Well this is a rare and unexpected victory for entertainment-loving consumers! Time Warner Cable Inc. bowed to pressure from customers last night and put aside (for now) plans to charge for Internet service by the gigabyte. The move comes two weeks after the nation's third-largest ISP announced it would bring metered pricing to BitTorrent fans in Rochester, New York, Austin, and San Antonio, Texas, and Greensboro, North Carolina, who all heroically threw shit fits.
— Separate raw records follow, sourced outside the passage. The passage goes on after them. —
## substrate-free ZrO$_{2}$ film 8 cation layers thick, cut parallel to the (100) plane of the tetragonal P42/nmc crystal, indexing cell 3.6 Å × 3.6 Å × 5.2 Å, NH$_{3}$ uptake of 3 per 37 Å² per side
r2SCAN+rVV10 results
remark: not checked against measurements; rough, as the bare film leaves this phase
adsorption energy per NH$_{3}$ relative to the bare film (negative if favorable): -0.930 eV

## slab model of the orthorhombic Pca21 HfO$_{2}$ (111) surface (free-standing, 5 cation layers), polar c axis, coverage of 4 H$_{2}$O per 45 Å² on each face
one-shot HSE06 on r2SCAN+rVV10 orbitals and geometries results
remark: the same calculation in r2SCAN+rVV10 missed its lab check; includes the effect of the field from its faces' net charge
adsorption energy per H$_{2}$O relative to the bare film (negative if favorable): -1.012 eV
DFT results

| Formula | Symmetry | System | Method | Remark | Result |
|---|---|---|---|---|---|
| Pb₂HgMgAs₄ | I4̄ | (001) biaxial strain, ε = +1% | TM | - | atomic volume 29.4 Å³/atom |
| Mg₃AsCl₃ | Pm | - | PBEsol | - | atomic volume 28.4 Å³/atom |
| La2Rh4NiAs3 | P-4m2 | - | LDA | - | calculated band gap 0.00 eV |
| Ru₂Cu₃Ti₅ | P3m1 | - | PET-OMat-S (machine-learned potential) | without LO-TO splitting | highest phonon wavenumber at q = 0 (without LO–TO splitting) 253 cm-1 |
| IrCrTe | Cmcm | 4 GPa | PBEsol+DMFT | - | largest screened d-shell local moment in the paramagnetic phase 0.275 μ_B; largest instantaneous d-shell magnetic moment 2.061 μ_B; quasi-particle mass in units of the bare band mass 1.295 |
| VNi2Se6 | C2/m | - | rVV10 | - | min. optical phonon freq. at Γ (imag. as negative) -55.28 cm-1 |
| La₃O | P6₃22 | - | PBEsol | - | min. optical phonon freq. at Γ (imag. as negative) 38.95 cm-1 |
| Cd₆Mo | Fm3̄m | - | vdW-DF-cx | - | vL (polycrystal) 3.986 km/s; shear sound speed (polycrystalline) 2.132 km/s; Debye temperature from elastic constants 256.9 K |
| MnCo2Al | Fm-3m | - | r²SCAN | - | density of electronic states g(E) within roughly 0.2 eV on either side of the Fermi level 0.683 states/eV per atom; average electron speed at the Fermi level 2.276 10⁵ m/s; spin polarisation in the vicinity of the Fermi level -9.56 %; maximum site-projected spin moment 3.110 μ_B |
| ZnCu₂LiSc₄ | R3̄m | - | LDA | - | density of electronic states g(E) within roughly 0.2 eV on either side of the Fermi level 1.004 states/eV per atom |
| AlZnAgPd | P4̄3m | - | MACE-MPA-0 (machine-learned potential) | - | B0 109 GPa |
| Co₃FeSc₂ | R3̄m | (0001) biaxial strain, ε = +1.6% | HSE06 | - | net magnetic moment μ 0.86 μ_B/atom |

Under Time Warner's current pricing structure, customers are charged at a fixed rate, regardless of how many streaming videos or free MP3s pass through their modems. But if TWC's plan had succeeded, you might've soon been forced to pay $1 or $2 for every downloaded gigabyte over a certain predetermined limit (to a maximum monthly price of $150, reportedly).
The biggest push back came from Rochester (this Vulture editor has not been so proud of his hometown since this), where U.S. Representative Eric Massa branded Time Warner a "functioning monopoly" and threatened legislation that would ban metered pricing.
This won't actually kill all plans for pay-by-the-gig billing — "We have heard from a vocal minority of our customers and have determined that we need to spend more time educating everyone on this new model," said TWC's CEO — but it'll hopefully put them on ice until we can get Verizon FiOS in our apartment. To celebrate, we're going to send everyone in our address book our entire C: drive as an e-mail attachment.